Leslie Abramson Won’t Watch Edie Falco Play Her in NBC’s Menendez TV Movie

Lawyer defended the younger brother in two murder trials

law and order true crime menendez nbc

Leslie Abramson, the spitfire Los Angeles defense attorney who represented one of Erik Menendez in two sensational murder trials, says she will not watch Edie Falco portray her on NBC’s “Law & Order True Crime: The Menendez Murders.”

“Oh boy,” Abramson told TheWrap when asked about true-crime TV movie. “I have nothing to say. Absolutely nothing. Goodbye.”

Before she hung up, she was asked “Are you going to watch it?” “No,” she said.

NBC and Dick Wolf Productions are betting big on Falco’s performance. Billboards for the show feature huge close-ups of Falco’s face framed by Ambramson’s signature blond corkscrew curls.

Dick Wolf Productions did not immediately respond to a request for comment on whether the movie reached out to Abramson. NBC referred questions to Wolf.

The New York Times described Abramson, who is 4-foot-11, “as the passionate core” of the first murder trial of Erik and Lyle Mendendez in 1993-94.

“Showcased by daily coverage on Court Television, the lurid testimony and Ms. Abramson’s vigorous defense of the younger brother, Erik, have become something of a national pastime,” the newspaper said during the case.

“Admired or detested, Leslie Abramson is a lawyer who is always noticed. She dominates a courtroom, fired with moral indignation, rolling her eyes, tossing her wild yellow hair, shrugging, scribbling, whispering, raising objections,” the paper said.
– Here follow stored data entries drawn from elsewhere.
DFT results

| compound | symmetry | case | theory | remark | result |
|---|---|---|---|---|---|
| Ti(N(CH3)2)3Cp adsorbed on N/Ti-terminated TiN(100) | - | - | r2SCAN+rVV10//rev-vdW-DF2 | the same calculation in rev-vdW-DF2 missed its lab check | energy of formation from gaseous Ti(N(CH<sub>3</sub>)<sub>2</sub>)3Cp -1.13 eV; formation energy w.r.t. Ti(s) + CH<sub>4</sub>(g) + NH<sub>3</sub>(g) + H<sub>2</sub>(g) 9.53 eV |
| CH<sub>3</sub>N(CH<sub>3</sub>)CH<sub>2</sub>CN(CH)CH<sub>3</sub>/CoAl(110) with mixed Al/Co termination | - | - | rev-vdW-DF2 | this method missed its lab check | formation energy relative to CH<sub>4</sub>(g), NH<sub>3</sub>(g) and H<sub>2</sub>(g) 5.54 eV |
| Ru(10-11) with adsorbed CH<sub>3</sub>C(O)CHCHC(CC)CC | - | - | r2SCAN+rVV10//rev-vdW-DF2 | the same calculation in rev-vdW-DF2 missed its lab check | formation energy relative to CH<sub>4</sub>(g), H<sub>2</sub>O(g) and H<sub>2</sub>(g) 9.77 eV |
| CHCHCCHCH adsorbed on Si-terminated PtSi(011) (axes b < a < c) | - | - | rev-vdW-DF2 | this method missed its lab check | reaction energy of formation from gaseous CH<sub>4</sub> and gaseous H<sub>2</sub> 5.72 eV |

Falco decided to portray Abramson because she found the attorney “interesting” and “passionate,” Falco explained during an appearance on a Television Critics Association panel in January.
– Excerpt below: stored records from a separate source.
First-principles data

MgSc₄Zr [P4/mmm] | DFT (PBEsol) | formation energy 0.01 eV per atom
Ta₃WMo₂ [P4/mmm], (110) surface plane, 9.0 Å film | r²SCAN+rVV10 | computed band gap 0.00 eV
DFT results

| Compound | Symmetry | Functional | Computed VBM–CBM gap [eV] |
|---|---|---|---|
| Li3CrV2Se6 | C2/m, no. 12 | HSE06 hybrid DFT | 0.8 |
| CaVSi4O10 | P4/ncc, no. 130 | HSE06 hybrid DFT | 3.3 |
| BaLuHO2 | P3_221, no. 154 | r2SCAN meta-GGA | 4.3 |
| LiIr(SO4)2 | C2/m, no. 12 | HSE06 hybrid DFT | 3.6 |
We ran LDA on Al substituting for Sn in ZnSnSb2 [I-42d] (25% Al) and found that its lattice constant a is 6.174 Å, its c is 12.35 Å, its mean dopant–neighbour distance over the 4 closest atoms is 2.658 Å and its relative change in mean atomic volume is -2.680 %. We ran rVV10 on a neutral Zn antisite on the Cd site (site 3 of 3) in Cd3 Mg1 O6 Zn2 [P3m1, No. 156] (48-atom simulation cell) and found that its computed energy separation between the highest filled and lowest empty states is 0.031 eV. We ran PBEsol on TaNbAsP [Imm2] (remark: doubtful) and found that its average band velocity magnitude at EF is 3.162 10⁵ m/s. We ran r²SCAN on Ag4 Au1 Eu1 [Cmmm, No. 65] and found that its computed Eg is 0.0 eV.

Falco likes the fact that Abramson “was not popular, and that was of less interest to her than it might be to other people. She was really about doing a good job, getting the best defense for her clients. I’m always interested by that. Her job came first; that justice was really what this was about for her. I’m always moved by that and compelled by it.”
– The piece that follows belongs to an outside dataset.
| Compound | Case | Theory | Remark | Result |
|---|---|---|---|---|
| InGaZnO4 in the amorphous phase | O atom (neighbours Ga at 1.86 Å (which has 5 O), Ga at 1.88 Å (4 O), In at 2.31 Å (4 O), In at 2.42 Å (6 O); 3.77 Å from the defect) at an O vacancy (charge 0; the missing O was bonded to 3 In and 1 Zn; nearest metals In at 1.7 Å, Zn at 1.7 Å, In at 2.3 Å, In at 2.6 Å and Ga at 3.6 Å) | LAK on r²SCAN geometries | such values missed their lab check; a learned potential made the glass | ¹⁷O C_Q -1.38 MHz; asymmetry parameter η of the electric field gradient tensor 0.89 |
| α-cristobalite SiO2(101) with 4.9 single silanols per nm² | reaction O-H* + ZrCl4 → O-ZrCl3* + HCl (first ligand exchange), 1.63 nm² cell | RPBE//r²SCAN+rVV10 | not checked against measurements | adsorption energy before reaction (negative if bound) 0.19 eV; overall reaction energy, from separated reactants to separated products 0.43 eV; energy of reaction from isolated reactants to isolated products, at the best site identified 0.16 eV; reaction energy excluding product desorption (separated reactants to adsorbed products) 0.55 eV; energy needed to release the adsorbed product into the gas phase -0.12 eV |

The NBC movie is a true-crime depiction of Erik and Lyle Menendez brothers, who admitted to fatally shooting their parents in their two-story Beverly Hills home, but claimed their double killing was in self-defense after years of sexual and emotional abuse.  Prosecutors argued that the brothers killed their parents to gain a vast inheritance.

 

Abramson scored an unlikely victory when she persuaded some jurors to vote “not guilty” for her client, Erik Menendez, despite his confession he shot his parents to death. That resulted in a hung jury and a mistrial in 1994. A separate jury also failed to reach a verdict for Lyle Menendez.

The brothers were convicted of capital murder in their second trial, but Abramson saved Erik Menendez from the death penalty by persuading the jury to recommend a sentence of life without parole. Lyle Menendez, who was represented by attorney Jill Lansing, also received a life sentence without parole.

Abramson, 73, is no longer an active California attorney, according to the state bar. She was born in Queens, N.Y., and earned her law degree from UCLA.